Your objective:
In the garden watering tips below, find every place where the words "square foot" occur. List, in order, each occurrence together with any number directly before it and the roof or garden it describes.

Given text:
2) Save water: Using a rain barrel can collect and store more free water than you may think. Just one-tenth of an inch of rain falling on a 1,000 square foot roof can fill 65 gallons of water. Most plants need about an inch of rain weekly – or a half gallon of water per square foot of garden – so that’s more than the 55 gallons you'll need for a 100 square foot garden. Consider the Fiskars® Salsa Rain Barrel System, which stores up to 58 gallons of storm water for your garden use.
3) Beware of sprinkler timers: There’s nothing more wasteful than watering when it's raining. But this happens all the time—often because sprinklers were timed to water automatically. More often than not, the owners are working or away from the home, and have no idea their sprinklers are watering during a storm. That’s why it’s best to water according to need, and pay attention to sprinkler timers during rainy periods of the year.

Data segment:

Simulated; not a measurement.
{"formula": "Ta2W3Mo2", "space_group": "C2/m", "property": "optical response and colour of a metal", "method": {"name": "r²SCAN", "program": "dft", "known_error": "In our tests on 21 metals, its reflectance near 633 nm missed the measured one by 4 percentage points in the median, but by 19 to 28 in copper, TiN and AuAl₂, and in an earlier test by 38 in VN."}, "notes": ["The spectrum is that of independent particles, without local fields or spin–orbit coupling. The free electrons' damping isn't calculated, but taken as 0.1 eV. The transitions between bands are smeared by 0.1 eV, and their lifetimes, which would smooth peaks and dips, are left out.", "A reflectance is a flat surface's at normal incidence, and the colour is that of its mirror reflection in daylight. They and ε are means over polarisations. The film is free-standing and has that mean ε, and the sunlight is AM1.5G. The sphere is far smaller than the wavelength, and a value for a range is a mean over photon energy.", "The lowest plasmon is taken as the first energy at which ε₁ rises through zero with an ε₂ under 2, or under 5 if that zero is sharp. The strongest peak of energy loss can lie far higher. Over 8 eV ε₁ often grazes zero, so the plasmon can be many eV wide, and another zero could have counted. Its energy hasn't been tested against measurement."], "caution": "The crystal's structure or ground state is in some doubt; see the notes after the results.", "values": {"unscreened_plasma_energy_of_free_electrons_eV": 6.71, "least_unscreened_plasma_energy_over_polarisations_eV": 6.65, "polarisation_of_plasmon_and_onset": "none, as they are those of the mean ε", "lowest_plasmon_eV": 10.5, "interband_onset_eV": null, "reflectance_percent": {"450 nm": 54, "550 nm": 55, "633 nm": 58, "650 nm": 59}, "permittivity_at_633_nm": {"ε1": -1.5, "ε2": 25}, "interband_ε2": {"0.5 eV": 40, "0.75 eV": 44, "1 eV": 40, "1.25 eV": 34, "1.5 eV": 30, "2 eV": 24, "3 eV": 22, "5 eV": 20}, "plasmonic_quality_−ε1/ε2_at_633_nm": 0.06, "colour_CIELAB": {"L*": 79, "a*": 2, "b*": 2, "C*": 3}, "sunlight_absorbed_by_an_opaque_piece_percent": 36, "daylight_through_a_10_nm_film_percent": 19, "width_of_hyperbolic_range_eV": 0.0, "absorption_of_a_small_sphere_in_water_um2_per_um3": {"400 to 700 nm": 11, "700 to 1350 nm": 4.2}, "mean_interband_ε2_from_800_to_2500_nm": 37}, "structure": {"cell": {"a": 9.603, "b": 4.51, "c": 5.304, "beta": 96.07}, "sites": [["Ta", "4i", 0.4266, 0, 0.7181], ["W", "2a", 0, 0, 0], ["W", "4i", 0.2838, 0, 0.1482], ["Mo", "4i", 0.1413, 0, 0.5753]], "relaxed_in": "r²SCAN", "starting_structure": "a calculated one from the Alexandria database"}, "ground_state": {"method": "r²SCAN", "program": "dft", "energy_above_hull_meV_per_atom": 33, "magnetic_order": "none"}, "notes_on_the_results": {"notes": ["The free electrons' plasma energy is 6.71 eV (6.8 at 17° from a, 6.7 at 23° from c and 6.6 along b). The mean ε₁ first rises through zero at 2.16 eV, but with an ε₂ of 24 that is too damped to count as a plasmon. The lowest zero that is sharp, or has little loss, is the plasmon at 10.50 eV.", "Up to 8 eV, the mean ε₂ of the transitions between bands has a local peak of 21 at 5.2 eV. It is already over 1 at 0.3 eV, the lowest energy that is looked at, so no onset is given. A clear window, in which it stays under 1 just above the plasmon, is looked for only where the plasmon lies under 5 eV.", "At 633 nm, by axis, ε is −3.3 + 25i along b, −1.4 + 25i at 24° from c and 0.13 + 25i at 30° from a. Depending on the polarisation, the reflectance runs from 57 to 60%, a contrast of 2 points by the unrounded values.", "The absorption of a small sphere of it in water has no strong, clear peak between 0.5 and 5 eV, but rises to 25 μm² per μm³ by 5 eV. The sphere's plasmon needs ε₁ near −3.5 and a small ε₂.", "From 3.56 eV to 3.96 eV, ε₁ is negative for one polarisation and positive for another, and that is the widest of several such stretches. But to count as hyperbolic it has to be larger in size than ε₂ in both, and no such range is 0.05 eV wide. Within that stretch it comes nearest at 3.75 eV, where ε is −0.53 + 17i at 33° from c and 0.51 + 17i along b.", "The remaining notes are on the crystal's structure and ground state.", "Another structure of this formula, one from Alexandria in space group R-3m, lies 21 meV per atom below the crystal."]}, "run_times": {"this_property": ["r²SCAN single point with independent-particle optics (7 atoms, 560 k-points, 280-point k-mesh for the optics, 120 bands, k·p interpolation between the k-points): 3.8 min on 4 vCPUs (Intel Xeon)."]}}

Your response:
- 1,000 square foot roof
- square foot of garden
- 100 square foot garden